LISBON | Tensions over Europe’s simmering debt crisis eased slightly on Wednesday as ailing Portugal, viewed as the next candidate for a bailout after Greece and Ireland, showed it can still raise money on international markets and the EU proposed to boost the size and powers of its rescue fund.

But the relatively high interest rate demanded by investors to lend Portugal $1.62 billion shows the country - and the wider region - still face an uncertain outlook.

“This is one hurdle that has been overcome, but it’s not the end of the problems for Portugal and the eurozone,” said Ian Stannard, an analyst at BNP Paribas. “This auction is not going to make the problems go away.”

EU officials seemed to accept the fact that the debt crisis is far from over and might even turn nastier if debt speculators target larger economies like Spain.

The European Union’s top monetary official, Olli Rehn, said he wanted a precautionary increase in the $570 billion bailout fund for debt-stressed eurozone countries.

Though Germany, the bloc’s chief financier, has not yet committed to such a move, Mr. Rehn said discussions with the 17 eurozone governments are making progress.

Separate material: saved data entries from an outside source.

A fitted model's guesses for real and hypothetical materials (not simulated directly).

Within ML-r2SCAN with HSE06 band edges, the point defect Tm_i in Tm3Y5O12 [Pmna] (remark: further charges may be stable; 4f levels left out) is found to have a transition level above valence band (+1/0) of 5.05 eV.

Within ML-HSE, the point defect Pb_Hg in ordered Hg0.5Zn0.5Se [Pm] (remark: further charges may be stable) is found to have a transition level above valence band (0/-1) of 1.25 eV.

CaCuMg14O16 [P4/mmm] was studied in ML-HSE, where its electronic permittivity equals 3.15.

Within ML-r2SCAN on a learned potential's paths, migration of the bromine vacancy in Sb3Si2S8Br [C2/c] (ion charge: -1, path: the easiest) is found to have a migration barrier of 1.15 eV.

compound, space group, case, method, remark, result
crystalline Mo3SrN4 on amorphous Al2O3 with 4.5 O/nm² between them, -, -, ML-r2SCAN, a learned potential made the glass, work of separation with slabs frozen at the interface geometry 3.1 J/m^2
2L-CaTa2N2H10, -, -, ML-r2SCAN+rVV10, this method failed a lab check, ideal work of separation 0.42 J/m^2
Ga2TcIn, "P4/mmm, #123", -, ML-r2SCAN+rVV10, -, B0 125 GPa
Sc2ZrInP2S2, "R-3m, #166", -, ML-r2SCAN, -, G 43 GPa
cubic KBr(100) on an orthorhombic MgSiN2(100) substrate, -, -, ML-r2SCAN+rVV10 with HSE06 band edges, -, valence band discontinuity ΔEv (positive if higher in KBr) -1.2 eV
"Ba–Mg–O–N glass (49.4 at.% Ba, 8.7 at.% Mg, 9.6 at.% O and 32.3 at.% N)", -, -, ML-r2SCAN+rVV10, a learned potential made the glass, density ρ 5.0 g/cm³
CdGaPO, "R3m, #160", -, ML-r2SCAN, -, mean κ_lat at 300 K with no phonon–isotope scattering (r2SCAN phonon BTE) 16 W m⁻¹ K⁻¹
Ca2SiO4, I4/mmm, interstitial S, "an ML model of the study of a defect (r2SCAN, against HSE06's band edges)", further charges may be stable, E_f(defect) at EF = (EV + EC)/2 for the most favorable chemical potentials 6.5 eV
Na3GaS3, "P21/c, #14", -, ML-r2SCAN+rVV10, without LO-TO splitting, ω_max(Γ) 391 cm-1
(130) K2NaBP2 surface, "Ibam, #72", from the bulk band edges, ML-HSE06, -, ionisation energy 3.1 eV
"SrHfxTi1−xO3 (x = 0.5)–BaxPb1−xSnO3 (x = 0.5) heterointerface, strained to KNbS3 (001)", -, -, an ML model of a dielectric-dependent hybrid + SOC, this method failed a lab check, conduction band discontinuity ΔEc (positive if higher in Ba0.5Pb0.5SnO3) -1.3 eV
(001) SrCu2(GaO3)2 surface, "I4/mcm, #140", from the bulk band edges, ML-HSE06, -, ionisation energy 4.0 eV
Zr9ZnBiN4, "Pm-3m, #221", -, ML-r2SCAN, -, intraband plasma frequency 3.1 eV
ZnSiP2, "I-42d, #122", Nb substituting for Zn, ML-r2SCAN with HSE06 band edges, further charges may be stable, E(+/0) - E_VBM 1.0 eV
ZrGeO3, Cc, -, ML-r2SCAN, -, B0 63 GPa
(101) C20H30Se surface, "C2, #5", -, ML-r2SCAN, -, r2SCAN-calculated nitrogen adsorption energy ΔE_N 1.7 eV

Estimates, from a fitted model

# ML-estimated Debye temperature [kelvin]; ML-estimated volume per atom [Å³]; ML-estimated fusion temperature [K]; ML-estimated linear thermal expansion coefficient [10⁻⁶/K]; ML-estimated thermal conductivity [W/(cm K)]
Rh₁₅S₁₅V₂: 346 15.59 1385 9.0 0.0356
HoPt₁.₆₄Zn₀.₃₆ (Pnma): 246 18.62 1948 11.4 0.174
DyFe₀.₉₅Al₂.₀₅: 348 17.63 1451 12.6 0.069
BaClPZn: 282 25.0 1372 17.5 0.0158
As₂Hf₂Rb: 217 24.8 1973 15.8 0.072
Ho₀.₂₂Lu₀.₇₈S: 255 19.48 2453 12.3 0.244
Si₆TmV₆: 630 14.10 1999 9.1 0.094
B₂CEuNi₂: 430 11.38 1774 9.4 0.219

Estimates from a network trained on simulations for real and hypothetical materials (not calculations)

With ML-r2SCAN+rVV10 and r2SCAN, we obtain for CsLa3SiSe5S2 (P-1, #2) a dimensionless Fröhlich hole–phonon coupling constant of 3.01.
With ML-r2SCAN, we obtain for Sr5ReNi2H19 (strontium rhenium nickel hydride) (C2, #5) a dimensionless Fröhlich hole–phonon coupling constant of 5.8.
Calculations on CdAlSbS (R3m) with ML-r2SCAN yield a dimensionless Fröhlich hole–phonon coupling constant of 0.53.
With ML-r2SCAN, we obtain for Mg2AlGaPNO2 (Pca2_1, #29) a dimensionless Fröhlich hole–phonon coupling constant of 1.79.
Calculations on Ba6Ti8Sn4Cl6O27 (P-1) with ML-r2SCAN yield a dimensionless Fröhlich hole–phonon coupling constant of 7.3.
With ML-r2SCAN+rVV10 and r2SCAN, we obtain for Ca5OS4 (I4) a dimensionless Fröhlich hole–phonon coupling constant of 2.35.
With ML-r2SCAN+rVV10 and r2SCAN, we obtain for ScInAg2Te4 (scandium indium silver telluride) (P-42m, #111) a dimensionless Fröhlich hole–phonon coupling constant of 0.67.
With ML-r2SCAN, we obtain for Y2ScNbO7 (Pnnm) a dimensionless Fröhlich hole–phonon coupling constant of 4.0.
Calculations on Cs2CaH4 (cesium calcium hydride) (I4/mmm, #139) with ML-r2SCAN yield a dimensionless Fröhlich hole–phonon coupling constant of 3.8.
With ML-r2SCAN, we obtain for SrZrGe2O7 (P2_1/c, #14) a dimensionless Fröhlich hole–phonon coupling constant of 7.6.
With ML-r2SCAN, we obtain for Mg2GaSbO6 (R3, #146) a dimensionless Fröhlich hole–phonon coupling constant of 4.9.
With ML-r2SCAN, we obtain for Mg3BiAlO6 (R3m) a dimensionless Fröhlich hole–phonon coupling constant of 4.2.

Markets are worried the existing fund might be too small and the euro currency become endangered if a bigger economy like Spain, which makes up more than 10 percent of the eurozone economy, runs into financial trouble.

There were fears that Portugal’s first bond auction of the year might compound the eurozone’s problems, with speculation that interest rates could be punishingly high or that investors might even stay away from the auction due to concerns about the debt-laden country’s fiscal health.

However, Portugal was relieved to pay a far lower rate for its longer-term debt than previously. The government debt agency said it sold $840 million in bonds with a 2014 maturity and $775 million in 2020 bonds. Demand for both was more than twice the amount on offer.

The major source of encouragement came from the fact that the yield on the 2020 bond dipped to 6.716 percent from 6.806 percent the last time Portugal tapped investors in November.

“This expression of confidence in Portugal is of the greatest importance. It’s our first result” in the battle to restore market faith in the country, Portuguese Prime Minister Jose Socrates told reporters during a visit to a trade fair in Frankfurt, Germany.

Portugal reduced its budget deficit to at least 7.3 percent of gross domestic product last year, from 9.3 percent in 2009, according to the government.

It is aiming for 4.6 percent, roughly the eurozone average, this year.